Matthew Huntington, the chief technology officer of Freesat, told informitv that the user interface design is being made available to operators in other countries with or without a fully-managed service.

“There are three parts to the proposition, which we call the front, the back and the backup,” he explained. “The front is the user interface. The back end provides a metadata service and viewer management platform that operates as software in the cloud. The backup consists of operational management, and product and marketing support”.

As an example, Freesat has licenced its user interface to Tivùsat, in Italy, which has built its own back end. It will also provide a complete managed service to RTÉ in Ireland for its Saorview Connect digital terrestrial television service.

The Metaphor platform is hosted as a multi-tenant service using cloud platforms, enabling Freesat to offer it internationally.

“We’ve proved that we can package up that operational capability and sell it on,” he said. ‘We’re an operator and we know what works, which gives as an advantage over some solution vendors.” In other words, in the marketing expression, they are eating their own dog food.

The idea is that other free to air platforms and smaller subscription operators get the benefit of a complete platform that can compete effectively for features with larger service providers. Freesat also benefits from economies of scale, as do manufacturers that support the platform with devices and displays.

Freest guide. An example of the user interface enabled through Metaphor.

Freesat has a partnership with TVbeat for audience analytics. So Metaphor can provide much more than a pretty user interface. Its beating heart is the capability to offer second by second insights in real time into aggregate audience behaviour.

Freesat has around 100,000 receivers opted in to provide a powerful panel of users that drive a real-time dashboard to allow anonymous audience activity to be measured. Unlike traditional industry measurement panels, it is not intended to be demographically representative, but it does allow actual audiences for different programmes and channels to be compared.

So as well as being able to see channel share by percentage in real time, it is possible to see minute by minute where they gain or lose viewers. The measurement system also includes on-demand services, although it does not currently extend to viewing of individual programmes within them.

Interestingly, BBC iPlayer and Netflix both count among the top ten services on Freesat, at 7 and 9 in the previous month, reaching 51% and 16% of the audience respectively. However, in terms of share of viewing, iPlayer accounted for 2.15% and Netflix 1.96% across the Freesat sample, with all the online services adding up to around 6% share collectively, which is consistent with other research.

According to Freesat data, personal video recording, together with timeshifting, accounts for about 11-12% of viewing, which is attributed back to the time slot for the channel.

Of course, the audience analytics could also be used to assess the effects of editorial recommendations and promotions in the programme guide.

Naturally, with a web-based interface, Freesat can also use tools like Google Analytics to analyse user journeys in terms of interaction and better understand models of navigation.
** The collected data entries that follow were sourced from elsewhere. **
Relaxed point defects in HfZr3N4 (R-3m)

Each is one defect in a periodic cell, named by the atoms that it adds and removes. Nearby atoms may have rearranged, and its site needn't be the most stable one. Unless it was free, the lattice is the bulk crystal's, which may come from another functional.

O in place of one N atom (Hf9N35OZr27), relaxed in r2SCAN:
72
Lattice="9.6915 0 0 -4.8458 -8.3931 0 12.9221 7.4606 -10.5683" pbc="T T T"
Hf 8.08 -0.93 -10.558
Hf 12.928 1.868 -10.553
Hf 16.164 1.866 -10.565
Hf 19.375 1.864 -10.564
Hf 14.544 4.672 -10.565
Hf 17.768 4.663 -10.557
Hf 16.148 7.454 -10.564
N 11.32 0.94 -9.308
N 14.535 0.934 -9.304
N 17.769 0.931 -9.299
N 12.922 3.727 -9.304
N 16.158 3.733 -9.309
N 19.388 3.734 -9.312
N 14.537 6.53 -9.299
N 17.773 6.531 -9.312
N 21.002 6.53 -9.297
Zr 9.743 0.03 -7.976
Zr 16.11 0.032 -7.972
Zr 12.928 5.542 -7.972
Zr 4.85 -2.795 -7.926
Zr 11.306 -2.793 -7.931
Zr 12.921 -0.009 -7.917
Zr 8.08 2.794 -7.931
Zr 11.299 2.801 -7.917
Zr 14.55 2.805 -7.923
N 6.479 -3.71 -6.605
N 9.686 -3.713 -6.601
N 4.873 -0.928 -6.605
O 8.079 -0.931 -6.6
N 11.287 -0.933 -6.598
N 9.682 1.848 -6.598
N 6.473 1.852 -6.601
N 12.927 1.868 -6.609
N 8.076 4.663 -6.604
Zr 8.078 -4.659 -5.279
Zr 12.93 -1.856 -5.296
Zr 4.85 0.932 -5.279
Zr 11.311 0.935 -5.279
Zr 9.703 3.732 -5.296
Zr 16.149 3.728 -5.292
Zr 6.411 -1.894 -5.231
Zr 9.744 -1.894 -5.233
Zr 8.078 0.993 -5.233
N 0.003 -5.594 -3.96
N 3.237 -5.588 -3.961
N 6.463 -5.595 -3.956
N 1.625 -2.795 -3.961
N 4.841 -2.801 -3.955
N 8.081 -2.787 -3.973
N 3.232 0.002 -3.956
N 6.473 -0.001 -3.973
N 9.69 -0.001 -3.976
Zr 3.233 -3.729 -2.656
Zr -1.607 -6.523 -2.646
Zr 6.478 -3.727 -2.642
Zr 9.686 -3.727 -2.641
Zr 4.857 -0.919 -2.642
Zr 8.084 -0.928 -2.648
Zr 11.301 -0.922 -2.637
Zr 6.461 1.859 -2.641
Zr 9.698 1.855 -2.637
N -3.218 -7.453 -1.261
N -0.003 -7.454 -1.253
N 3.231 -7.458 -1.26
N -1.611 -4.669 -1.253
N 1.618 -4.661 -1.262
N 4.849 -4.652 -1.271
N 0.003 -1.866 -1.26
N 3.242 -1.868 -1.271
N 6.458 -1.867 -1.261
Hf 8.079 -2.788 -0.002
Hf 6.471 -0.002 -0.002

Cu in place of one Hf atom (CuHf8N36Zr27), relaxed in r2SCAN:
72
Lattice="9.6915 0 0 -4.8458 -8.3931 0 12.9221 7.4606 -10.5683" pbc="T T T"
Hf 19.369 1.848 -10.565
Hf 16.131 7.457 -10.565
Hf 17.759 4.658 -10.543
Cu 8.441 -0.722 -10.388
N 11.318 0.939 -9.315
N 14.534 0.927 -9.308
N 17.752 1.003 -9.258
N 12.916 3.73 -9.308
N 16.144 3.725 -9.315
N 19.396 3.727 -9.316
N 14.591 6.479 -9.258
N 17.772 6.541 -9.316
N 20.929 6.488 -9.263
Zr 6.481 -0.022 -7.967
Zr 12.912 5.623 -7.967
Zr 11.345 -2.816 -7.891
Zr 9.694 0.001 -7.93
Zr 12.912 -0.011 -7.928
Zr 8.08 2.839 -7.891
Zr 11.292 2.794 -7.928
Zr 14.55 2.805 -7.946
Zr 19.337 5.569 -7.898
N 3.216 -3.739 -6.557
N 8.07 -0.936 -6.61
N 11.293 -0.931 -6.605
N 14.556 -0.928 -6.627
N 16.155 1.848 -6.626
N 9.686 1.853 -6.605
N 12.924 1.866 -6.628
N 11.321 4.677 -6.627
N 14.524 4.674 -6.626
Zr 3.233 -1.865 -5.288
Zr 6.456 -1.868 -5.287
Zr 9.685 -1.864 -5.285
Zr 8.074 0.926 -5.285
Zr 11.311 0.935 -5.27
Zr 14.53 0.932 -5.291
Zr 6.457 3.728 -5.281
Zr 9.693 3.732 -5.288
Zr 12.918 3.725 -5.291
N 8.077 -2.788 -3.96
N 11.303 -2.784 -3.95
N 6.469 -0.005 -3.96
N 9.695 0.002 -3.962
N 8.087 2.787 -3.95
N 14.533 2.795 -4.015
N 6.444 -5.606 -3.94
N 4.842 -2.8 -3.946
N 3.212 -0.01 -3.94
Zr 9.686 -3.777 -2.678
Zr 6.418 1.884 -2.678
Zr 12.96 1.887 -2.679
Zr 3.22 -3.737 -2.622
Zr 6.472 -3.731 -2.644
Zr 4.851 -0.923 -2.644
Zr 8.098 -0.92 -2.606
Zr 11.269 -0.932 -2.599
Zr 9.674 1.832 -2.599
N -0.007 -7.474 -1.255
N -3.175 -7.428 -1.318
N 3.163 -7.427 -1.315
N -1.631 -4.663 -1.255
N 1.62 -4.66 -1.258
N 4.854 -4.662 -1.263
N -0.005 -1.941 -1.315
N 3.236 -1.858 -1.263
N 6.45 -1.872 -1.259
Hf 0.005 -5.593 -0.027
Hf 3.247 -5.638 -0.013
Hf 1.587 -2.762 -0.013
Hf 8.109 -2.743 -0.009
Hf 6.525 0.001 -0.009

Cu in place of one Zr atom (CuHf9N36Zr26), relaxed in r2SCAN:
72
Lattice="9.6915 0 0 -4.8458 -8.3931 0 12.9221 7.4606 -10.5683" pbc="T T T"
Hf 19.377 1.871 -10.561
Hf 16.154 7.452 -10.561
Hf 16.159 1.896 -10.523
Hf 17.745 4.65 -10.524
Hf 14.568 4.653 -10.524
N 11.315 0.937 -9.311
N 14.537 0.925 -9.304
N 17.773 0.924 -9.304
N 12.915 3.734 -9.304
N 16.152 3.73 -9.264
N 19.401 3.739 -9.311
N 14.533 6.536 -9.304
N 17.785 6.539 -9.311
N 20.997 6.527 -9.304
Zr 8.082 -2.788 -7.926
Zr 11.311 -2.798 -7.916
Zr 6.472 0 -7.926
Zr 9.692 0 -7.92
Zr 12.921 -0.003 -7.917
Zr 8.078 2.802 -7.916
Zr 11.304 2.799 -7.917
Zr 14.547 2.803 -7.914
Zr 19.379 5.593 -7.925
N 3.234 -3.728 -6.579
N 6.469 -3.719 -6.6
N 9.69 -3.721 -6.583
N 4.86 -0.931 -6.6
N 8.08 -0.93 -6.598
N 11.299 -0.934 -6.586
N 6.468 1.859 -6.583
N 9.687 1.859 -6.586
N 12.93 1.87 -6.637
Zr 1.616 -4.663 -5.252
Zr 4.856 -4.661 -5.27
Zr 3.238 -1.857 -5.27
Zr 6.459 -1.866 -5.279
Zr 9.694 -1.861 -5.268
Zr 8.081 0.932 -5.268
Zr 14.507 0.947 -5.311
Zr 11.343 0.953 -5.307
Zr 12.919 3.697 -5.311
N 3.239 -5.597 -3.952
N 1.618 -2.79 -3.952
N 8.08 -2.841 -3.97
N 6.426 0.025 -3.969
N 9.734 0.024 -3.963
N 0.012 -5.589 -3.943
N 6.452 -5.591 -3.936
N 4.849 -2.796 -3.944
N 3.23 -0.011 -3.936
Cu 8.076 -0.933 -3.136
Zr 3.229 -3.731 -2.613
Zr 6.486 -3.693 -2.63
Zr 9.678 -3.691 -2.626
Zr 4.89 -0.929 -2.63
Zr 11.269 -0.938 -2.626
Zr 6.488 1.834 -2.626
Zr 9.668 1.835 -2.626
Zr 3.241 1.871 -2.649
N -3.223 -7.457 -1.263
N 0.001 -7.465 -1.258
N -1.618 -4.66 -1.258
N 1.615 -4.663 -1.259
N 4.858 -4.661 -1.263
N 3.238 -1.856 -1.263
N 3.235 -7.411 -1.22
N 0.045 -1.886 -1.22
N 6.421 -1.888 -1.222
Hf 0.012 -5.589 -0.014
Hf 8.082 -2.764 -0.041
Hf 6.493 -0.012 -0.041
Hf 9.673 -0.011 -0.03

Cu in place of one N atom (CuHf9N35Zr27), relaxed in r2SCAN:
72
Lattice="9.6915 0 0 -4.8458 -8.3931 0 12.9221 7.4606 -10.5683" pbc="T T T"
Hf 17.77 4.664 -10.562
Hf 8.081 -0.93 -10.54
N 11.341 0.953 -9.34
N 14.514 0.953 -9.348
N 17.77 0.957 -9.33
N 12.928 3.7 -9.348
N 16.164 3.737 -9.297
N 19.376 3.735 -9.301
N 14.559 6.517 -9.33
N 17.768 6.519 -9.301
N 20.985 6.52 -9.34
Zr 9.791 0.057 -8.005
Zr 16.052 0.051 -7.998
Zr 12.917 5.483 -7.998
Zr 4.868 -2.785 -7.922
Zr 11.295 -2.785 -7.919
Zr 12.927 0.01 -7.935
Zr 8.082 2.781 -7.919
Zr 11.318 2.797 -7.935
Zr 14.533 2.795 -7.934
Cu 8.081 -0.93 -6.623
N 11.348 -0.931 -6.604
N 14.502 -0.933 -6.6
N 9.714 1.9 -6.604
N 12.922 1.865 -6.592
N 16.141 1.902 -6.606
N 11.289 4.632 -6.6
N 14.564 4.634 -6.606
N 17.771 4.665 -6.614
Zr 1.619 -4.661 -5.275
Zr 4.847 -4.659 -5.277
Zr 8.08 -4.642 -5.291
Zr 3.235 -1.866 -5.277
Zr 4.865 0.925 -5.291
Zr 11.294 0.925 -5.282
Zr 6.38 -1.912 -5.199
Zr 9.783 -1.911 -5.201
Zr 8.083 1.034 -5.201
N 12.929 0.012 -3.966
N 11.321 2.798 -3.966
N 14.529 2.793 -3.966
N 3.234 -5.553 -3.922
N 1.653 -2.816 -3.922
N 4.816 -2.815 -3.928
N 8.078 -2.816 -3.926
N 6.446 0.01 -3.926
N 9.711 0.011 -3.924
Zr 8.086 -0.927 -2.665
Zr 1.615 -6.52 -2.634
Zr 4.856 -6.52 -2.625
Zr 0.007 -3.734 -2.634
Zr 3.239 -3.726 -2.612
Zr 6.456 -3.739 -2.63
Zr 1.628 -0.928 -2.625
Zr 4.836 -0.933 -2.63
Zr 3.233 1.867 -2.645
N -3.233 -7.462 -1.261
N 0.003 -7.464 -1.277
N 3.237 -7.472 -1.26
N -1.616 -4.659 -1.277
N 1.619 -4.661 -1.266
N 4.855 -4.657 -1.251
N -0.007 -1.854 -1.26
N 3.24 -1.861 -1.251
N 6.47 -1.86 -1.266
Hf 0.002 -5.594 -0.027
Hf 3.237 -5.588 -0.009
Hf 6.465 -5.587 -0.009
Hf 1.625 -2.796 -0.009
Hf 8.072 -2.799 -0.01
Hf 3.24 0 -0.009
Hf 6.458 -0.003 -0.01

Nb in place of one Hf atom (Hf8N36NbZr27), relaxed in r2SCAN:
72
Lattice="9.6915 0 0 -4.8458 -8.3931 0 12.9221 7.4606 -10.5683" pbc="T T T"
Hf 11.279 -0.934 -10.563
Hf 9.677 1.841 -10.563
Hf 16.17 1.843 -10.567
Hf 14.527 4.689 -10.567
Hf 17.768 4.663 -10.557
N 11.314 0.937 -9.308
N 14.538 0.932 -9.305
N 17.773 0.975 -9.283
N 12.922 3.731 -9.305
N 16.15 3.729 -9.311
N 19.398 3.732 -9.316
N 14.577 6.511 -9.283
N 17.776 6.54 -9.316
N 20.959 6.505 -9.28
Zr 8.083 -2.775 -7.955
Zr 6.484 -0.005 -7.955
Zr 9.676 -0.009 -7.954
Zr 4.83 -2.807 -7.912
Zr 11.321 -2.8 -7.915
Zr 12.923 -0.008 -7.922
Zr 8.081 2.811 -7.915
Zr 11.301 2.803 -7.922
Zr 14.546 2.802 -7.93
N 3.225 -3.734 -6.598
N 6.48 -3.721 -6.613
N 9.686 -3.724 -6.612
N 4.864 -0.921 -6.613
N 8.076 -0.933 -6.604
N 11.299 -0.925 -6.605
N 6.464 1.857 -6.612
N 9.694 1.854 -6.605
N 12.927 1.868 -6.616
Zr 1.618 -4.661 -5.283
Zr 4.85 -4.653 -5.287
Zr 3.241 -1.866 -5.287
Zr 6.458 -1.867 -5.29
Zr 9.694 -1.862 -5.283
Zr 8.08 0.933 -5.283
Zr 11.317 0.939 -5.275
Zr 14.534 0.937 -5.279
Zr 12.925 3.725 -5.279
N 0.012 -5.589 -3.967
N 3.244 -5.598 -3.954
N 6.449 -5.601 -3.953
N 1.62 -2.785 -3.954
N 8.08 -2.783 -3.961
N 3.22 -0.008 -3.953
N 6.476 -0.004 -3.961
N 9.699 0.004 -3.962
N 4.848 -2.796 -3.949
Zr -1.593 -6.515 -2.655
Zr 0.003 -3.739 -2.651
Zr 6.455 1.872 -2.651
Zr 4.846 -6.547 -2.611
Zr 3.229 -3.731 -2.636
Zr 6.474 -3.732 -2.644
Zr 1.599 -0.923 -2.611
Zr 4.851 -0.921 -2.644
Zr 8.098 -0.92 -2.612
N -0.001 -7.468 -1.25
N -3.184 -7.434 -1.286
N 3.198 -7.44 -1.282
N -1.622 -4.66 -1.25
N 1.624 -4.658 -1.255
N 4.853 -4.66 -1.261
N 0.002 -1.904 -1.282
N 3.237 -1.861 -1.261
N 6.461 -1.865 -1.258
Nb -4.842 -8.391 0.001
Hf 1.649 -8.388 -0.002
Hf 0.007 -5.592 -0.008
Hf -1.594 -2.771 -0.002

Nb in place of one Zr atom (Hf9N36NbZr26), relaxed in r2SCAN:
72
Lattice="9.6915 0 0 -4.8458 -8.3931 0 12.9221 7.4606 -10.5683" pbc="T T T"
Hf 16.154 1.869 -10.561
Hf 14.541 4.662 -10.561
Hf 17.761 4.659 -10.562
N 11.308 0.933 -9.314
N 14.533 0.927 -9.309
N 17.771 0.926 -9.31
N 12.915 3.729 -9.309
N 16.149 3.728 -9.316
N 19.393 3.732 -9.312
N 14.533 6.534 -9.31
N 17.774 6.536 -9.312
N 20.995 6.526 -9.311
Zr 8.074 -2.792 -7.929
Zr 6.465 -0.005 -7.929
Zr 9.691 0 -7.923
Zr 12.917 0 -7.922
Zr 11.304 2.793 -7.922
Zr 14.542 2.8 -7.928
Zr 17.763 2.804 -7.929
Zr 16.156 5.588 -7.929
Zr 19.378 5.593 -7.932
N 3.231 -3.73 -6.596
N 6.462 -3.723 -6.603
N 9.69 -3.727 -6.598
N 4.853 -0.935 -6.603
N 8.077 -0.932 -6.6
N 11.299 -0.936 -6.6
N 6.463 1.862 -6.598
N 9.684 1.86 -6.6
N 12.927 1.868 -6.603
Zr 1.614 -4.663 -5.274
Zr 3.23 -1.862 -5.282
Zr 6.471 -1.86 -5.264
Zr 9.681 -1.86 -5.273
Zr 8.075 0.921 -5.273
Zr 11.317 0.938 -5.287
Zr 14.529 0.935 -5.291
Zr 9.694 3.729 -5.282
Zr 12.92 3.721 -5.291
N 0.009 -5.59 -3.953
N 6.451 -5.592 -3.952
N 4.847 -2.797 -3.958
N 8.078 -2.8 -3.972
N 11.303 -2.795 -3.962
N 3.228 -0.01 -3.952
N 6.46 0.002 -3.972
N 9.695 0.002 -3.971
N 8.077 2.793 -3.962
Zr 3.231 -3.73 -2.635
Zr 6.479 -3.708 -2.643
Zr 9.676 -3.702 -2.641
Zr 4.874 -0.928 -2.643
Nb 8.077 -0.932 -2.629
Zr 11.28 -0.935 -2.64
Zr 6.478 1.837 -2.641
Zr 9.676 1.844 -2.64
Zr 12.925 1.867 -2.648
N -3.23 -7.46 -1.265
N 0 -7.463 -1.262
N 3.231 -7.449 -1.257
N -1.617 -4.661 -1.262
N 1.608 -4.667 -1.271
N 4.854 -4.664 -1.27
N 0.01 -1.871 -1.257
N 3.233 -1.857 -1.27
N 6.448 -1.872 -1.256
Hf 0.004 -5.593 -0.009
Hf 6.456 -5.593 -0.001
Hf 8.079 -2.783 -0.019
Hf 3.23 -0.005 -0.001
Hf 6.475 -0.005 -0.019
Hf 9.678 -0.008 -0.023

Nb in place of one N atom (Hf9N35NbZr27), relaxed in r2SCAN:
72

So it seems that people still use direct channel number entry, together with channel up and channel down, to access popular channels.

People appear to like the idea of a guide that scrolls back in time, although they are not necessarily using it to watch programmes. The majority of usage is actually through the on-demand portal and a channel brand, implying that they may already know what they are looking for when they access a catch-up service.

The combination of a user interface, metadata platform and audience analytics provides an incredibly powerful way for operators to understand how people actually watch television.

That should in turn lead to improved user interfaces based on real insights, rather than assumptions from product managers and designers about how they think things should work.